## Task directions:
The listing that follows should be duplicated character for character.

[[ Dataset excerpts open ]]

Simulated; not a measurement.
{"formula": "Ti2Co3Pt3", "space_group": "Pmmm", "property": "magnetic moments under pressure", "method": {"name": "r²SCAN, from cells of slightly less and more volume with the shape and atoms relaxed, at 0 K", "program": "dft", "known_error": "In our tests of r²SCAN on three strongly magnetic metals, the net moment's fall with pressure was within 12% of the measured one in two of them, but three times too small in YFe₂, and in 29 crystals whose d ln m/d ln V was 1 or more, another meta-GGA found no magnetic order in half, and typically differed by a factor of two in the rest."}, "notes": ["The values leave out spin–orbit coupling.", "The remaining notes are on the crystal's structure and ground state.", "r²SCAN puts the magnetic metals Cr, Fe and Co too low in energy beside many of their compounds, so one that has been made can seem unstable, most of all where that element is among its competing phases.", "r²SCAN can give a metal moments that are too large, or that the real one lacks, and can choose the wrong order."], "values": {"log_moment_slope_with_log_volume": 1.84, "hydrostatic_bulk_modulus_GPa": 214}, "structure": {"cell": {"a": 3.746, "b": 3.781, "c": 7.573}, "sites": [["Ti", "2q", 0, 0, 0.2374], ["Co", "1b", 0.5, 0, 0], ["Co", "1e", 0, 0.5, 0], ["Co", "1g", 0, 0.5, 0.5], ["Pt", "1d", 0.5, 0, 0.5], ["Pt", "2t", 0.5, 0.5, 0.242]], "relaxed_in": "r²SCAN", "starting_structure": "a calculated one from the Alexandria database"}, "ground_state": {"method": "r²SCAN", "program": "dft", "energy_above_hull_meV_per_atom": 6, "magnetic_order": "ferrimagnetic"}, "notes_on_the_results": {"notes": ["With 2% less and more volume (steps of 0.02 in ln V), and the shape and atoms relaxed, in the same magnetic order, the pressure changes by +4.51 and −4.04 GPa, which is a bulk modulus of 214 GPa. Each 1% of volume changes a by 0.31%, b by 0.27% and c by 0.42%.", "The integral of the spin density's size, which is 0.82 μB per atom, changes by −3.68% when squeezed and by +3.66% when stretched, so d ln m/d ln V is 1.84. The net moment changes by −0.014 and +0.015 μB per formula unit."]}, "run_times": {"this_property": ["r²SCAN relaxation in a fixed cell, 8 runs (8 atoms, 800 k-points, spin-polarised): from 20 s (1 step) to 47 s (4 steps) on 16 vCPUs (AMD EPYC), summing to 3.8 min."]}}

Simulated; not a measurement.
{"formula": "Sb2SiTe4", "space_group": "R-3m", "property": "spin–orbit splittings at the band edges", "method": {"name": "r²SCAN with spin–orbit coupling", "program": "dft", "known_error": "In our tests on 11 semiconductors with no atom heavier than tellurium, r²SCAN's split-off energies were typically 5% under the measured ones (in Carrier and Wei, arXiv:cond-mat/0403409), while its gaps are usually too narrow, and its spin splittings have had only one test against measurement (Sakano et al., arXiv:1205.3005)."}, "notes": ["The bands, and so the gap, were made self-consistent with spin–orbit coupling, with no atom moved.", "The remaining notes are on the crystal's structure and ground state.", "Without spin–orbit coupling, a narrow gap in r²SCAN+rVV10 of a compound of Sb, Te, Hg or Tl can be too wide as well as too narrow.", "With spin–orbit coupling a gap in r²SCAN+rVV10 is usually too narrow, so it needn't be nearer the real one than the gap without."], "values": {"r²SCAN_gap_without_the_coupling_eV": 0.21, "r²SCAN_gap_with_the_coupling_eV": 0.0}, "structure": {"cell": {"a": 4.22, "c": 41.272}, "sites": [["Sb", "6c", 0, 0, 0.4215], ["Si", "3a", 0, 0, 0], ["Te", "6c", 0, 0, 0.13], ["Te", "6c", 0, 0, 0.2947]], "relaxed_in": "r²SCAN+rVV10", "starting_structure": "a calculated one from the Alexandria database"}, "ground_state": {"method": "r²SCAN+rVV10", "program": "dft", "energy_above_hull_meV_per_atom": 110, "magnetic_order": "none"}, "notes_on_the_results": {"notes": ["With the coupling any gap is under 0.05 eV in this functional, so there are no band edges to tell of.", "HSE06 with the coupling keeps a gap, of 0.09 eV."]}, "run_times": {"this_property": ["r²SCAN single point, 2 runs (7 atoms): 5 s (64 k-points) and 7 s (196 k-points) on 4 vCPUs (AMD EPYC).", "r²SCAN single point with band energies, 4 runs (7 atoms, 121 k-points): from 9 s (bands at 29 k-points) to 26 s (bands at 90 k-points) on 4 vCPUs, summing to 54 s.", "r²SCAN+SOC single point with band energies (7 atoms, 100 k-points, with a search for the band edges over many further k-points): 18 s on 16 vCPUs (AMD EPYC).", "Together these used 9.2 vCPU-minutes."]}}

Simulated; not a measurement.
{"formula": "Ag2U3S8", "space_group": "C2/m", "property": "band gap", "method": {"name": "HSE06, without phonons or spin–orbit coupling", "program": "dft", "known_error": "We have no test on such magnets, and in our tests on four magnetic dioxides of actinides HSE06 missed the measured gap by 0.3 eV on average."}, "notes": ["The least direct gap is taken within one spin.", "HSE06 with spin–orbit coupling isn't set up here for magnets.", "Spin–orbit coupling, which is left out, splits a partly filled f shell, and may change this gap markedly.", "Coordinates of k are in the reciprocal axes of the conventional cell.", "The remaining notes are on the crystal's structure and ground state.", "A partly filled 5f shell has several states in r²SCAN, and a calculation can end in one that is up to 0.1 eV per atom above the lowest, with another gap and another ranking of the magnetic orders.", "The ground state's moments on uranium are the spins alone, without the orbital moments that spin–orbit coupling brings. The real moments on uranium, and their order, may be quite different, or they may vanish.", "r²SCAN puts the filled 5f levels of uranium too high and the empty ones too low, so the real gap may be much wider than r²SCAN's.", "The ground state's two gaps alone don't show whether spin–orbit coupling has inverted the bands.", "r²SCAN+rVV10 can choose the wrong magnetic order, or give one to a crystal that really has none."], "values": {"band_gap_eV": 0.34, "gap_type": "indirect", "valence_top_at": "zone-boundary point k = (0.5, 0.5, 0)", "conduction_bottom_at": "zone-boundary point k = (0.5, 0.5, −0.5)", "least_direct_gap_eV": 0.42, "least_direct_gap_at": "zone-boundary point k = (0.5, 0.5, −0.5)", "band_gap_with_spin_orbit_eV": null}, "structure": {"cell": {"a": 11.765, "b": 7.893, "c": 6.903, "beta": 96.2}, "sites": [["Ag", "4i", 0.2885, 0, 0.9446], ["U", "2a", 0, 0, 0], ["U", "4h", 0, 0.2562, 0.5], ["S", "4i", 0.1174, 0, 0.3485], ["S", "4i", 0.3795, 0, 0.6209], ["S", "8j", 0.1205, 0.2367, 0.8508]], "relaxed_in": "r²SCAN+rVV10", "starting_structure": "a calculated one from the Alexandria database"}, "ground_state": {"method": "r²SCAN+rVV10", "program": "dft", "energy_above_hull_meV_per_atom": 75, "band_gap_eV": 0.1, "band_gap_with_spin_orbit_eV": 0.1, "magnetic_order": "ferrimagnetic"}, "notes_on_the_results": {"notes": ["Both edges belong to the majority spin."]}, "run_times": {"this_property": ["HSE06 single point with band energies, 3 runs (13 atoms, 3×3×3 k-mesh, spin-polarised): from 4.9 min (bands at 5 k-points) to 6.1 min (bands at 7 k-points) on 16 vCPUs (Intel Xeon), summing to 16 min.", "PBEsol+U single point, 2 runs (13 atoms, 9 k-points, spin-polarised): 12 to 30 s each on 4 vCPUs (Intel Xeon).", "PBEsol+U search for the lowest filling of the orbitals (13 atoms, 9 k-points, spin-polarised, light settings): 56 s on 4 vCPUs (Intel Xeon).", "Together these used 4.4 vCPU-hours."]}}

[[ Dataset excerpts closed ]]

## Task result:
Simulated; not a measurement.
{"formula": "Ti2Co3Pt3", "space_group": "Pmmm", "property": "magnetic moments under pressure", "method": {"name": "r²SCAN, from cells of slightly less and more volume with the shape and atoms relaxed, at 0 K", "program": "dft", "known_error": "In our tests of r²SCAN on three strongly magnetic metals, the net moment's fall with pressure was within 12% of the measured one in two of them, but three times too small in YFe₂, and in 29 crystals whose d ln m/d ln V was 1 or more, another meta-GGA found no magnetic order in half, and typically differed by a factor of two in the rest."}, "notes": ["The values leave out spin–orbit coupling.", "The remaining notes are on the crystal's structure and ground state.", "r²SCAN puts the magnetic metals Cr, Fe and Co too low in energy beside many of their compounds, so one that has been made can seem unstable, most of all where that element is among its competing phases.", "r²SCAN can give a metal moments that are too large, or that the real one lacks, and can choose the wrong order."], "values": {"log_moment_slope_with_log_volume": 1.84, "hydrostatic_bulk_modulus_GPa": 214}, "structure": {"cell": {"a": 3.746, "b": 3.781, "c": 7.573}, "sites": [["Ti", "2q", 0, 0, 0.2374], ["Co", "1b", 0.5, 0, 0], ["Co", "1e", 0, 0.5, 0], ["Co", "1g", 0, 0.5, 0.5], ["Pt", "1d", 0.5, 0, 0.5], ["Pt", "2t", 0.5, 0.5, 0.242]], "relaxed_in": "r²SCAN", "starting_structure": "a calculated one from the Alexandria database"}, "ground_state": {"method": "r²SCAN", "program": "dft", "energy_above_hull_meV_per_atom": 6, "magnetic_order": "ferrimagnetic"}, "notes_on_the_results": {"notes": ["With 2% less and more volume (steps of 0.02 in ln V), and the shape and atoms relaxed, in the same magnetic order, the pressure changes by +4.51 and −4.04 GPa, which is a bulk modulus of 214 GPa. Each 1% of volume changes a by 0.31%, b by 0.27% and c by 0.42%.", "The integral of the spin density's size, which is 0.82 μB per atom, changes by −3.68% when squeezed and by +3.66% when stretched, so d ln m/d ln V is 1.84. The net moment changes by −0.014 and +0.015 μB per formula unit."]}, "run_times": {"this_property": ["r²SCAN relaxation in a fixed cell, 8 runs (8 atoms, 800 k-points, spin-polarised): from 20 s (1 step) to 47 s (4 steps) on 16 vCPUs (AMD EPYC), summing to 3.8 min."]}}

Simulated; not a measurement.
{"formula": "Sb2SiTe4", "space_group": "R-3m", "property": "spin–orbit splittings at the band edges", "method": {"name": "r²SCAN with spin–orbit coupling", "program": "dft", "known_error": "In our tests on 11 semiconductors with no atom heavier than tellurium, r²SCAN's split-off energies were typically 5% under the measured ones (in Carrier and Wei, arXiv:cond-mat/0403409), while its gaps are usually too narrow, and its spin splittings have had only one test against measurement (Sakano et al., arXiv:1205.3005)."}, "notes": ["The bands, and so the gap, were made self-consistent with spin–orbit coupling, with no atom moved.", "The remaining notes are on the crystal's structure and ground state.", "Without spin–orbit coupling, a narrow gap in r²SCAN+rVV10 of a compound of Sb, Te, Hg or Tl can be too wide as well as too narrow.", "With spin–orbit coupling a gap in r²SCAN+rVV10 is usually too narrow, so it needn't be nearer the real one than the gap without."], "values": {"r²SCAN_gap_without_the_coupling_eV": 0.21, "r²SCAN_gap_with_the_coupling_eV": 0.0}, "structure": {"cell": {"a": 4.22, "c": 41.272}, "sites": [["Sb", "6c", 0, 0, 0.4215], ["Si", "3a", 0, 0, 0], ["Te", "6c", 0, 0, 0.13], ["Te", "6c", 0, 0, 0.2947]], "relaxed_in": "r²SCAN+rVV10", "starting_structure": "a calculated one from the Alexandria database"}, "ground_state": {"method": "r²SCAN+rVV10", "program": "dft", "energy_above_hull_meV_per_atom": 110, "magnetic_order": "none"}, "notes_on_the_results": {"notes": ["With the coupling any gap is under 0.05 eV in this functional, so there are no band edges to tell of.", "HSE06 with the coupling keeps a gap, of 0.09 eV."]}, "run_times": {"this_property": ["r²SCAN single point, 2 runs (7 atoms): 5 s (64 k-points) and 7 s (196 k-points) on 4 vCPUs (AMD EPYC).", "r²SCAN single point with band energies, 4 runs (7 atoms, 121 k-points): from 9 s (bands at 29 k-points) to 26 s (bands at 90 k-points) on 4 vCPUs, summing to 54 s.", "r²SCAN+SOC single point with band energies (7 atoms, 100 k-points, with a search for the band edges over many further k-points): 18 s on 16 vCPUs (AMD EPYC).", "Together these used 9.2 vCPU-minutes."]}}

Simulated; not a measurement.
{"formula": "Ag2U3S8", "space_group": "C2/m", "property": "band gap", "method": {"name": "HSE06, without phonons or spin–orbit coupling", "program": "dft", "known_error": "We have no test on such magnets, and in our tests on four magnetic dioxides of actinides HSE06 missed the measured gap by 0.3 eV on average."}, "notes": ["The least direct gap is taken within one spin.", "HSE06 with spin–orbit coupling isn't set up here for magnets.", "Spin–orbit coupling, which is left out, splits a partly filled f shell, and may change this gap markedly.", "Coordinates of k are in the reciprocal axes of the conventional cell.", "The remaining notes are on the crystal's structure and ground state.", "A partly filled 5f shell has several states in r²SCAN, and a calculation can end in one that is up to 0.1 eV per atom above the lowest, with another gap and another ranking of the magnetic orders.", "The ground state's moments on uranium are the spins alone, without the orbital moments that spin–orbit coupling brings. The real moments on uranium, and their order, may be quite different, or they may vanish.", "r²SCAN puts the filled 5f levels of uranium too high and the empty ones too low, so the real gap may be much wider than r²SCAN's.", "The ground state's two gaps alone don't show whether spin–orbit coupling has inverted the bands.", "r²SCAN+rVV10 can choose the wrong magnetic order, or give one to a crystal that really has none."], "values": {"band_gap_eV": 0.34, "gap_type": "indirect", "valence_top_at": "zone-boundary point k = (0.5, 0.5, 0)", "conduction_bottom_at": "zone-boundary point k = (0.5, 0.5, −0.5)", "least_direct_gap_eV": 0.42, "least_direct_gap_at": "zone-boundary point k = (0.5, 0.5, −0.5)", "band_gap_with_spin_orbit_eV": null}, "structure": {"cell": {"a": 11.765, "b": 7.893, "c": 6.903, "beta": 96.2}, "sites": [["Ag", "4i", 0.2885, 0, 0.9446], ["U", "2a", 0, 0, 0], ["U", "4h", 0, 0.2562, 0.5], ["S", "4i", 0.1174, 0, 0.3485], ["S", "4i", 0.3795, 0, 0.6209], ["S", "8j", 0.1205, 0.2367, 0.8508]], "relaxed_in": "r²SCAN+rVV10", "starting_structure": "a calculated one from the Alexandria database"}, "ground_state": {"method": "r²SCAN+rVV10", "program": "dft", "energy_above_hull_meV_per_atom": 75, "band_gap_eV": 0.1, "band_gap_with_spin_orbit_eV": 0.1, "magnetic_order": "ferrimagnetic"}, "notes_on_the_results": {"notes": ["Both edges belong to the majority spin."]}, "run_times": {"this_property": ["HSE06 single point with band energies, 3 runs (13 atoms, 3×3×3 k-mesh, spin-polarised): from 4.9 min (bands at 5 k-points) to 6.1 min (bands at 7 k-points) on 16 vCPUs (Intel Xeon), summing to 16 min.", "PBEsol+U single point, 2 runs (13 atoms, 9 k-points, spin-polarised): 12 to 30 s each on 4 vCPUs (Intel Xeon).", "PBEsol+U search for the lowest filling of the orbitals (13 atoms, 9 k-points, spin-polarised, light settings): 56 s on 4 vCPUs (Intel Xeon).", "Together these used 4.4 vCPU-hours."]}}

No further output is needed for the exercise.